The Holocaust Historiography Project

Fact File 2 — The ‘Hitler Order’

Note: The fact file series is intended to present facts of history, free from the polemics and misinformation so often presented in this medium. Hopefully the facts contained herein will serve the cause of truth in history.

The essence of Fact File no. 2 is that no order for the extermination of the Jews written or authorized by Adolf Hitler has ever been discovered. The result of this situation is that many historians presume that the order was transmitted orally. For this, there is also no proof. The syllogism utilized is:

Major premise:
The extermination of the Jews occured.
Minor premise:
Within the Nazi form of government, the extermination of the Jews could not have occurred without Hitler’s authorization.
Conclusion:
Hitler ordered the extermination of the Jews. Since Historians and researchers have yet to unearth such an order the 'oral order'; has become a necessary part of the story. It should be unnecessary to stress that the conclusion of this logical form is invalid if either the major or minor premise is untrue.

“The Führer Order on the Final Solution apparently was never committed to paper — at least no copy of it has yet been unearthed in the captured Nazi documents.”

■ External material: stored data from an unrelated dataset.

DFT results

Ru(0001), with a full layer of H in fcc hollows versus methylated amorphous SiO2 (a model of SiOCH), with 2.8 Si-CH3 and 1.4 OH per nm², initial uptake of bis(ethylcyclopentadienyl)ruthenium with no inhibitor, precursor at 10 Pa | transition-state theory on r²SCAN+rVV10 (no better than guessing on published processes) (remark: this method missed its lab check on sticking probabilities; first steps on ideal surfaces, not a film's selectivity; one patch of a glass that a learned potential made; the limits are for a further step that takes 1 s or no time; the slab may have a lower form; this approach missed its lab check on selectivity; uptake on H-covered Ru may be too high; uptake on SiOCH may be too high) | lower limit of log10 of the uptake rate on H-covered Ru over that on SiOCH (150 °C): 5.6 | upper limit of log10 of the uptake rate on H-covered Ru over that on SiOCH (150 °C): 9.5
reaction CoCl2* + Zn* → CoCl* + ZnCl* on the Co(0001) surface | optB88-vdW//rev-vdW-DF2 (remark: the same calculation in rev-vdW-DF2 missed its lab check; the saddle is only one stage's, and another may be higher; DFT didn't follow the whole path; the saddle is mainly another motion than the bond's breaking) | transition-state energy relative to the separately adsorbed reactants: 0.38 eV
reaction N(CH3)2* → CH3NCH2* + H* on Si-terminated tetragonal MoSi2(112) precovered with 1.6 N(CH3)2 per nm², 1.24 nm² cell | harmonic transition-state theory on rev-vdW-DF2 (remark: this method missed its lab check on clean surfaces' barriers) | log10 k_fwd (s⁻¹) at 200 °C: 1.7 | log10 k_fwd (s⁻¹) at 300 °C: 3.7 | log10 k_fwd (s⁻¹) at 400 °C: 5.0 | log10 of the reverse rate constant in s⁻¹ at 300 °C, per site at unit coverages: 6.5
gas-phase dissociative ionization e⁻ + SnH2(thf) → SnH(thf) + H⁺ + 2 e⁻, thf: tetrahydrofuran | PBE0-D3(BJ)//ωB97X-D3(BJ) (remark: not checked against measurements) | thermochemical threshold at 0 K: 16.28 eV
MoOCl4(ads) → MoCl4(ads) + O(ads) on Mo(110) at a NH precoverage of 5.3 nm⁻², 1.12 nm² cell | harmonic transition-state theory on optB88-vdW//rev-vdW-DF2 (remark: the same calculation in rev-vdW-DF2 missed its lab check on clean surfaces' barriers; the layer rearranges into a higher form than its reference, and a lower one may exist; a pose with a barely broken bond is lower; an adsorbed state may be short-lived; it may split as it lands; may be too fast, as any rise to the separated fragments isn't counted) | log10 k_fwd (s⁻¹) at 200 °C: 10.8 | log10 k_fwd (s⁻¹) at 300 °C: 11.1 | log10 k_fwd (s⁻¹) at 400 °C: 11.3
gaseous CrBr, name: chromium monobromide | ωB97M-V//ωB97X-D3(BJ) (remark: a ground state's spin is unsure) | E(anion//anion) − E(anion//neutral): -0.10 eV
gas-phase reaction Zr(tBu)Cl3 → ZrHCl3 + Me2C=CH2 | ωB97M-V//PBE0-D3(BJ) (remark: not checked against measurements) | HTS − H_reactants at 298 K, single step: 118.5 kJ mol⁻¹ | single-step Gibbs free energy barrier at 298 K and 1 bar: 120 kJ mol⁻¹ | single-step Gibbs free energy barrier at 500 K and 1 bar: 120 kJ mol⁻¹ | single-step Gibbs free energy barrier at 700 K and 1 bar: 119 kJ mol⁻¹
pristine Ru(0001), tricarbonyl(trimethylenemethane)ruthenium adsorbed on a full inhibitor layer of N,N-dimethylaniline (bound by PhNMe2 → C8H10N* + ½ H2; 1.9 per nm²), less one molecule per cell,, 1.57 nm² cell | r²SCAN+rVV10 | nearest-neighbour distance from the molecule's C to surface Ru: 2.20 Å | z(Ru, precursor) − z(top heavy atom, undisturbed layer): 0.9 Å | Bader net charge of the adsorbate: -0.34 e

William Shirer, The Rise and Fall of the Third Reich (New York: Fawcett Crest, 1960), p.1256.

“For the want of hard evidence — and in 1977 I offered, around the world, a thousand pounds to any person who could produce even one wartime document showing explicitly that Hitler knew, for example, of Auschwitz. My critics resorted to arguments ranging from the subtle to the sledgehammer (in one instance, literally). They postulated the existence of Fuehrer orders without the slightest written evidence of their existence … Of explicit, written, wartime evidence, the kind of evidence that could hang a man, they have produced not one line.”

David Irving, Hitler’s War (London: Focal Point, 1991), pp.19-20.

“To the present day a written order by Hitler regarding the destruction of the European Jewish community has not been found, and, in all probability, this order was never given.”

Walter Laqueur, Was niemand wissen wollte: Die Unterdruckung der Nachrichten uber Hitlers Endlösung (What Nobody Wanted to Know: The Suppression of News About Hitler’s “Final Solution"), (Berlin-Vienna, 1981), p.190.

“For in the table talk, the speeches, the documents or the recollections of participants from all those years not a single concrete reference of [Hitler's] to the practice of annihilation has come down to us. When we consider that he ordinarily transformed everything that preoccupied him into rampant speechmaking, that he never concealed his radicalism, his vulgarity, his readiness to go to extremes, this silence about the central concern of his life- involving, as it did in his mind, the salvation of the world — seems all the stranger.”

Joachim C. Fest, Hitler (New York: Vintage Books, 1975), p.681.

“There does not exist then, anything like a written order signed by [Hitler] for the extermination of the Jews in Europe.”

Colin Cross, Adolf Hitler, (Milan, 1977), p.313.

“… The New York Times’ … editorial (December 2, 1942) claimed that ‘Of Germany’s 200,000 Jews in 1939 all but 40,000 have been deported or have perished,’ while going on to assert that ’according to evidence in the hands of the [U.S.] State Department, an order of Adolf Hitler demanding the extermination of all Jews in all territories controlled by Germany’ was known to exist. Researchers nearly 40 years later were still searching for that order, or information leading to anyone who might have ever seen it at any time.”

James J. Martin, The Man who invented 'Genocide': The Public Career and Consequences of Raphael Lemkin (Torrance: Institute for Historical Review, 1984), p.40.

“No written document containing or reporting an explicit command to exterminate the Jews has come to light thus far.”

Arno J. Mayer, Why did the Heavens not Darken?: The 'Final Solution' in History (New York: Pantheon Books, 1990), p.235.

“There is a question of how we understand the word 'order' and this is a case where I think we have deepened our understanding, that we have tried to deal with the concept, what does it mean for there to be a Hitler order, a so-called Führer Befehl?… I have, myself, proposed that we have to look at it in terms of a series of signals or incitements, that these are not necessarily explicit, exact, precise orders, but a conveying to subordinates of his hope that they will now move on to a newer stage or to do something more radical, that we are talking about in terms of a Hitler order, a rather amorphous process.”

Christopher Browning, quoted in Barbara Kulaszka, ed., Did Six Million Really Die?: Report of the Evidence in the Canadian 'False News' Trial of Ernst Zuendel — 1988, (Toronto: Samisdat Publishers, 1992), p.104.

“No written order by Hitler for the extermination of the Jews has been discovered and the evidence of an oral order is only indirect. The chronology of the development of the extermination programme is also confused.”

J. Noakes and G. Pridham, eds., Nazism: A History in Documents and Eyewitness accounts 1919-1945 — Vol. 2, (New York: Schocken Books, 1988), p.1136.